What are some languages other languages that are difficult to simultaneously interpret? Do you agree that the examples used above are challenging? Can you provide any tips on interpreting Korean or Navajo?


You may also be interested in the following:

Ebook: A Resource for Working With Interpreters and Interpretation Equipment

Article: Methods for Practicing Simultaneous Interpretation

Article: The World’s Ten Most Translated Authors

Article: Difficult Languages to Simultaneously Interpret – Part I of II


6 responses to “Difficult Languages to Simultaneously Interpret – Part II of II”

  1. Xavier says:

    I figured that Navajo was challenging based on its use in World War II but I had no idea it was THAT challenging! It seems impossible to simultaneously interpret. The Korean language structure doesn’t seem too far off from that of German, but there are still some added challenges, notably the conjugation.

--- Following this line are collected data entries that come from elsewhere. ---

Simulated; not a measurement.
{"formula": "BaAg2SnTeS3", "space_group": "P1", "property": "band gap", "method": {"name": "HSE06, without phonons or spin–orbit coupling, but for the values that name the coupling", "program": "dft", "known_error": "In our tests on 80 compounds of Cu or Ag, HSE06 missed the measured gap by 0.35 eV on average, and was usually too narrow."}, "notes": ["The change that spin–orbit coupling makes to the gap is from HSE06 made self-consistent with it.", "Coordinates of k are in the reciprocal axes of the conventional cell."], "structure": {"cell": {"a": 6.389, "b": 6.461, "c": 6.669, "alpha": 112.55, "beta": 114.4, "gamma": 99.25}, "sites": [["Ag", "1a", 0, 0, 0], ["Ag", "1a", 0.3959, 0.3337, 0.018], ["Ba", "1a", 0.2113, 0.6538, 0.5408], ["Sn", "1a", 0.661, 0.1116, 0.4729], ["Te", "1a", 0.0372, 0.5102, 0.9189], ["S", "1a", 0.2908, 0.143, 0.4709], ["S", "1a", 0.6545, 0.1035, 0.1055], ["S", "1a", 0.7195, 0.7677, 0.5132]], "relaxed_in": "r²SCAN+rVV10", "starting_structure": "a calculated one from the Open Quantum Materials Database"}, "values": {"band_gap_eV": 1.31, "gap_type": "indirect", "valence_top_at": "zone-boundary point k = (0.5, 0.5, −0.5)", "conduction_bottom_at": "Γ", "least_direct_gap_eV": 1.48, "least_direct_gap_at": "zone-boundary point k = (0.5, 0.5, −0.5)", "band_gap_with_spin_orbit_eV": 1.31, "least_direct_gap_with_spin_orbit_eV": 1.47}, "ground_state": {"method": "r²SCAN+rVV10", "program": "dft", "energy_above_hull_meV_per_atom": 56, "band_gap_eV": 0.79, "band_gap_with_spin_orbit_eV": 0.78, "magnetic_order": "none"}, "run_times": {"this_property": ["HSE06 single point with band energies, 2 runs (8 atoms): 18 s (3×3×3 k-mesh, bands at 1 k-point) and 38 s (80 k-points, bands at 2 k-points) on 16 vCPUs (AMD EPYC).", "HSE06+SOC single point with band energies (8 atoms, 3×3×3 k-mesh, bands at 1 k-point): 2.3 min on 16 vCPUs (AMD EPYC).", "Together these used 52 vCPU-minutes."]}}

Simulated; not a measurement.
{"formula": "HfAg", "space_group": "P4/nmm", "property": "surface energy and work function", "of": {"face": "(1 0 0)", "termination": "half a plane of HfAg, with HfAg at 1.71 Å beneath it as cut"}, "method": {"name": "r²SCAN on a slab", "program": "dft", "known_error": "In our r²SCAN tests, work functions were 0.2 eV too low on average and up to 0.7 (37 faces of 16 crystals), and five elements' mean surface energies within 21% of measurement; compounds' are untested."}, "notes": ["The surface stress is rough: in our test on one face of a metal, it went from 0.8 to 1.9 N/m with the mesh and the thickness.", "The cut leaves half of one plane on each side, and a face that ends in a whole plane can have very different values.", "The cut breaks 22.2 Hf–Ag (2.91 to 3.12 Å), 17.7 Hf–Hf (3.06 to 3.42 Å) and 8.9 Ag–Ag (2.85 Å) bonds per nm², for the two new faces together.", "The slab is bare and stoichiometric. A learned potential (PET-OMat) chose its cut and starting positions, from which r²SCAN relaxed it. A reconstruction may have been missed, and no other thickness was tried.", "The values leave out spin–orbit coupling."], "values": {"surface_energy_J_per_m2": 2.01, "work_function_eV": 3.44, "tensile_surface_stress_averaged_over_directions_N_per_m": 2.3, "outer_atoms_move_out_from_slab_middle_A": {"Ag": -0.05, "Hf": -0.22}}, "structure": {"origin_choice": 2, "cell": {"a": 3.423, "c": 6.592}, "sites": [["Hf", "2c", 0.25, 0.25, 0.1415], ["Ag", "2c", 0.25, 0.25, 0.6145]], "relaxed_in": "r²SCAN", "starting_structure": "a calculated one from the Materials Project", "slab": {"atoms": 40, "thickness_A": 17.1, "surface_cell": {"a": 3.42, "b": 13.18, "gamma": 90.0}}}, "ground_state": {"method": "r²SCAN", "program": "dft", "energy_above_hull_meV_per_atom": 0, "magnetic_order": "none"}, "notes_on_the_results": {"notes": ["Another cut of this face gives 1.92 J/m²."]}, "run_times": {"this_property": ["The learned potential PET-OMat, first guess at the structure, which DFT may not use (4 atoms): 10 s on 4 vCPUs (AMD EPYC).", "The learned potential PET-OMat, screening and relaxations of candidate slabs, 3 runs (at most 112 atoms): from 23 s (1 face) to 2.1 min (14 faces) on 16 vCPUs (AMD EPYC), summing to 3.0 min.", "r²SCAN relaxation in a fixed cell (8 atoms, 121 k-points, cell with vacuum, 4 steps): 18 s on 4 vCPUs (AMD EPYC).", "r²SCAN relaxation in a fixed cell, 4 runs (cell with vacuum): from 41 s (20 atoms, 66 k-points, 6 steps) to 3.5 min (40 atoms, 33 k-points, 5 steps) on 16 vCPUs (AMD EPYC), summing to 8.1 min.", "r²SCAN single point, 6 runs: from 25 s (8 atoms, 256 k-points, cell with vacuum) to 75 s (8 atoms, 1,408 k-points) on 4 vCPUs (AMD EPYC), summing to 4.4 min.", "r²SCAN single point, 4 runs (cell with vacuum): from 38 s (20 atoms, 144 k-points) to 3.2 min (40 atoms, 80 k-points) on 16 vCPUs (AMD EPYC), summing to 7.7 min.", "Together these used 5.3 vCPU-hours.", "These runs were for 5 cuts of its faces together."]}}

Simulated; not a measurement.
{"formula": "AuInP2", "space_group": "C2/m", "property": "electric field gradients and quadrupole couplings", "method": {"name": "r²SCAN", "program": "dft", "known_error": "In our tests on 74 crystals, 83 quadrupole couplings of various elements lay typically 10% from the measured ones, and within 25% four times in five, though small ones can be far off."}, "notes": ["The gradients are for atoms at rest. Vzz is the tensor's principal value of largest size. A coupling is the size of eQVzz/h, for the isotope's tabulated quadrupole moment Q (Stone, IAEA, INDC(NDS)-0833, 2021). The gradients are calculated with harder PAW data than usual, which can change the gradients at elements other than Au by about a tenth.", "Spin–orbit coupling is left out, which can move the gradients at and beside Au and In. In our tests it moved some heavy elements' by next to nothing, and Bi's in Bi₂Se₃ by over half."], "caution": "Some of these results are doubtful; see the notes after them.", "values": {"sites": {"In": {"Vzz_1e21_V_per_m2": 4.06, "asymmetry": 0.37, "isotope": "115In", "quadrupole_coupling_size_MHz": 75.9, "highest_NQR_line_MHz": 12.5}, "P": {"Vzz_1e21_V_per_m2": -4.91, "asymmetry": 0.86}}}, "structure": {"cell": {"a": 11.073, "b": 3.288, "c": 4.842, "beta": 111}, "sites": [["Au", "2a", 0, 0, 0], ["In", "2d", 0, 0.5, 0.5], ["P", "4i", 0.2332, 0, 0.1359]], "relaxed_in": "r²SCAN", "starting_structure": "a calculated one from the Alexandria database"}, "ground_state": {"method": "r²SCAN", "program": "dft", "energy_above_hull_meV_per_atom": 84, "magnetic_order": "none"}, "notes_on_the_results": {"notes": ["By Löwdin's projections, Au's d orbitals hold 9.56 electrons, and dxy + dx²−y² − (dxz + dyz)/2 − dz² is +0.15, with z along the axis of Vzz. These counts move charge from anions to cations, so they compare only between sites with like neighbours, and to about 0.03 electron. A positive imbalance makes Vzz more positive, but uneven p orbitals, which aren't counted, often outweigh it.", "At In and P, a coarser mesh of k-points may change the gradient by up to a quarter, or by 0.04 × 10²¹ V/m² where it is small.", "Where the asymmetry is near 1, Vzz's sign and axis say little."]}, "run_times": {"this_property": ["r²SCAN single point with electric field gradients, 2 runs (4 atoms, 800 eV cutoff): 33 s (5,184 k-points) and 2.2 min (13,915 k-points) on 16 vCPUs (AMD EPYC).", "r²SCAN single point (4 atoms, 2,880 k-points): 14 s on 16 vCPUs (AMD EPYC).", "Together these used 49 vCPU-minutes."]}}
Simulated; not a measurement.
{"formula": "Cs3Sn2Cl7", "space_group": "I4/mmm", "property": "effective masses", "method": {"name": "r²SCAN+rVV10 without spin–orbit coupling or phonons, as the bare bands' conductivity masses, averaged over each edge's carriers at 300 K", "program": "The DFT code and BoltzTraP2 26.3.1", "known_error": "In our tests against HSE06 with spin–orbit coupling, r²SCAN's mean masses were 8% off for the electrons of 12 semiconductors and 13% off for the holes of nine, which were mostly too light."}, "notes": ["A carrier's mass is the harmonic mean over directions.", "The distance to the next band is the least at one k-point, among the states within 0.1 eV of the edge.", "Spin–orbit coupling on its heavy atoms can change the masses markedly.", "Values are capped at 50 mₑ. A heavier mass is only rough, and the interpolation's noise can make it far too light.", "Coordinates of k are in the reciprocal axes of the conventional cell.", "The remaining notes are on the crystal's structure and ground state.", "The gap of a halide in r²SCAN+rVV10 is typically 25 to 35% too narrow, by our tests.", "With spin–orbit coupling a gap in r²SCAN+rVV10 is usually too narrow, so it needn't be nearer the real one than the gap without."], "values": {"electron_mass_mₑ": 0.34, "electron_masses_by_direction_mₑ": {"in the ab plane": 0.23, "along c": 7.7}, "electron_density_of_states_mass_mₑ": 0.88, "effective_density_of_conduction_states_at_300_K_per_cm3": 2.1e+19, "conduction_bottom_at": "zone-boundary point k = (0.5, 0.5, 0)", "distance_to_the_next_conduction_band_eV": 0.0, "hole_mass_mₑ": 0.21, "hole_masses_by_direction_mₑ": {"in the ab plane": 0.14, "along c": "over 50"}, "hole_density_of_states_mass_mₑ": 0.55, "effective_density_of_valence_states_at_300_K_per_cm3": 1e+19, "valence_top_at": "zone-boundary point k = (0.5, 0.5, 0)", "distance_to_the_next_valence_band_eV": 0.48}, "structure": {"cell": {"a": 5.513, "c": 28.03}, "sites": [["Cs", "2a", 0, 0, 0], ["Cs", "4e", 0, 0, 0.1806], ["Sn", "4e", 0, 0, 0.4], ["Cl", "2b", 0, 0, 0.5], ["Cl", "4e", 0, 0, 0.3014], ["Cl", "8g", 0, 0.5, 0.0959]], "relaxed_in": "r²SCAN+rVV10", "starting_structure": "a calculated one from the Alexandria database"}, "ground_state": {"method": "r²SCAN+rVV10", "program": "dft", "energy_above_hull_meV_per_atom": 26, "magnetic_order": "none"}, "notes_on_the_results": {"notes": ["Holes, whose edge lies at the zone-boundary point k = (0.5, 0.5, 0): 0.14 mₑ in the ab plane and over 100000 along c, with a harmonic mean of 0.21. Their density-of-states mass, with all bands and valleys, is 0.55 mₑ. At the edge's own wavevector, the next band lies 0.49 eV lower. Among the states within 0.1 eV of the edge, that vertical distance falls to about 0.48 eV."]}, "run_times": {"this_property": ["r²SCAN+rVV10 single point with band energies, 2 runs (12 atoms, 25 k-points): 8 s (bands at 1 k-point) and 10 s (bands at 21 k-points) on 4 vCPUs.", "r²SCAN+rVV10 single point with band energies, 5 runs (12 atoms, 25 k-points): from 5 s (bands at 58 k-points) to 45 s (bands at 320 k-points) on 16 vCPUs, summing to 79 s.", "BoltzTraP2, band interpolation and Boltzmann transport (12 atoms, 6 bands, 423 irreducible k-points): 6 s on 4 vCPUs (Intel Xeon).", "Together these used 23 vCPU-minutes."]}}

    • Zachary Sheaffer says:

      Hi Xavier.

      Thank you for your comment! The Navajo language is incredibly complex. I have done a significant amount of research on the Navajo Code Talkers and the code they developed during World War II. Following WWII, a number of Japanese officers spoke out and admitted that their best cryptographers could not break the code. Many did not even know that the source of the code was the Navajo language until the work of the Navajo Code Talkers became public knowledge many years after the conclusion of WWII.

  2. Siddhi Talati says:

    I think the languages based on Sanskrit have the same issue where the verb comes at the end of the sentence. I interpret for Gujarati, Hindi, and Urdu; which has the similar format.

    • Zachary Sheaffer says:

      Hi Siddhi.

      Thank you for your comment. I am not familiar with Sanskrit languages, however based off of the research I have done your assessment is correct. In most instances the verb will appear at the end of the sentence. I study the Arabic language, so I normally deal with the inverse of that; the verb usually appears at the very beginning of the sentence in Arabic.

  3. Justin says:

    If the question is about which languages are difficult to simultaneously interpret, I think by nature the question has to focus on language pairs, and specifically language pairs where the source/target languages differ substantially in their grammatical structures. Although the Korean language does indeed follow the sentence order and general conjugation rules presented, so does Japanese (as do the Sanskrit-based languages cited above), so simultaneous interpretation between those two languages would be easier in comparison to going from English to either Korean or Japanese. And that would also be true in the reverse, that English would be more difficult to interpret into from either Japanese or Korean than it would be to interpret into from Dutch, for example.

    If the question is purely about which languages are more difficult (or complex) in general to master, then you could cite the usual suspects, which in addition to Korean and Japanese would include Arabic, Mandarin, Polish, Georgian, Hungarian, Thai, Finnish, etc.

    • Zachary Sheaffer says:

      Hi Justin.

      Thank you for your comment. The blog focuses on the language pairs of the language discussed (Korean and Navajo) and English. I agree with the languages you cited as complex. In all of the research that I did to write this blog, those names commonly came up as difficult languages to master.